When the baseball union was on its schedule of periodic work stoppages, the fans would always blame Marvin Miller (followed by Don Fehr) for the disruptions. I think that was based, at least in part, on the false premise that these young men were simply playing a child's game that any one of the fans could play. As John Fogarty sang: "Put me in coach, I'm ready to play today." Not only were they making millions (at least after free agency arrived in 1976), but they were doing so performing a skill every fan thought he had. On the other hand, no fan had the skill or resources to own a club. (This wrongly assumed that owners actually bought the clubs with their own money rather than with resources borrowed from a bank.)
Of course, fans cannot play Major League baseball. If they could, clubs would sign them in a second at a rate of pay more favorable to management. Hitting a curve ball during the 1/1,000th of a second when a bat strikes the ball is one of the hardest things to do in life. A fast ball reaches the plate in about 0.4 seconds. Try that sometime.

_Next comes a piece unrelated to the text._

gas-phase dissociative ionization e⁻ + ZnEtBr → ZnBr⁺ + C2H5 + 2 e⁻ by B2GP-PLYP-D3(BJ)//ωB97X-D3(BJ) (remark: not checked against measurements) → thermodynamic energy threshold E_thr at 0 K 11.50 eV
AlN(0001) with NH3 adsorbed on a quarter of the first-layer Al atoms and NH2 on all the others, O atom (in C5HF6O2, which has no bond to the surface; bonded to C; accepting an H bond from N; one of 2 alike) of reacted hexafluoroacetylacetone (enol) (split into C5HF6O2 (with no bond to the surface) and H (on N)), surface coverage 1.00 nm⁻² by r²SCAN+rVV10 (remark: the slab has an unscreened polarization field; other products may be lower) → d(O–C) 1.23 angstrom, length of the hydrogen bond accepted from nitrogen, measured between H and the acceptor 2.12 angstrom, height h above the top non-H atom of the adsorbate-free slab 2.4 angstrom
clean w-ZnO(10-10), reaction HfCl3* → HfCl2* + Cl* (further dissociation; following HfCl4 → HfCl3* + Cl*; the grafted Hf is bonded to three O of the surface), surface cell area 1.34 nm² by transition-state theory on ωB97M-V//r²SCAN+rVV10 (remark: not checked against measurements) → log k (base 10, s⁻¹), 100 °C 11.8, log k (base 10, s⁻¹), 200 °C 12.0, log k (base 10, s⁻¹), 300 °C 12.1, log k (base 10, s⁻¹), 400 °C 12.2
adsorbed CO2 on Si-terminated TaSi2(10-12) by rev-vdW-DF2 (remark: the surface itself rearranges; some starts fell apart, so it may be short-lived) → change in zero-point energy upon adsorption 0 eV, net charge of the adsorbed species by Bader analysis -1.59 e, work function change upon adsorption at one adsorbate per 1.53 nm² 0.10 eV, highest harmonic wavenumber of the adsorbate 1248 cm⁻¹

Nonetheless, the fans were convinced the players were just overpaid prima donnas.
No one thinks they can play NFL football. The speed and size of the players make that prospect unappealing to say the least. The belated attention to concussions and life-long disabilities has sensitized the public to what these men go through for our entertainment. Recognizing that the average NFL football career is about three seasons may make the fans more likely to recognize that they have to get it while they can. An owner's work life, on the other hand, is much longer and much more lucrative.

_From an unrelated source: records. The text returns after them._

At the PBE level, CsBe2BO3F2 (space group No. 155) shows a calculated smallest valence-to-conduction band gap at the same k-point of 5.953 eV. As measured, it has an optical gap of 8.23 eV (UV absorption edge).

At the PBE level, Sn2CO6 (space group No. 21) (pressure: 3 GPa) shows a longest C–X distance (X = first-shell neighbor) of 1.389 Å and a volume change of -5.192 %.

At the rigid-ion Morse (force field) level, MgZn3O4 (space group R3m) (-1.5% biaxial strain in the (10-10) plane) shows a volume of 11.6 Å3/atom.

According to PBE, CaSrTi2O6 (space group No. 25) has a Voigt–Reuss–Hill shear modulus of 58.75 GPa, a Young's modulus (Voigt–Reuss–Hill average) of 147.4 GPa, a Poisson's ratio (Voigt–Reuss–Hill average) of 0.254, a longitudinal acoustic velocity (polycrystalline average) of 6.422 km/s and a speed of sound (shear waves, polycrystal) of 3.686 km/s.

At the r²SCAN level, CrTiCN (space group No. 160) ((0001) in-plane biaxial strain of -3%) (remark: doubtful) shows a magnetic moment of 0.56 μ_B/atom.

According to optB88-vdW, Cd2SeTe (space group P-4m2) (+1% biaxial strain in the (001) plane) has a volume of 33.3 Å3/atom.

At the PBE level, YIn3N4 (space group No. 166) shows a volume of 13.5 Å3/atom.

At the LDA level, B2NP (space group No. 160) (remark: doubtful: it includes the strain energy of another functional's geometry) shows a formation enthalpy of -0.45 eV per atom.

As we move towards the fourth quarter of collective bargaining in football, it will still be hard for fans to blame the owners for being greedy. We still have images of a splendid Super Bowl dancing in our dreams. Management does have a terrific chief negotiator at the table, Jeff Pash, the long-time General Counsel of the League. He will push hard, but he too is a realistic bargainer. I stand by my prediction that we will not lose any meaningful games as a result of this tete-a-tete. If we do, then we should blame both sides for "bad bargaining" and penalize them 15 yards and loss of down.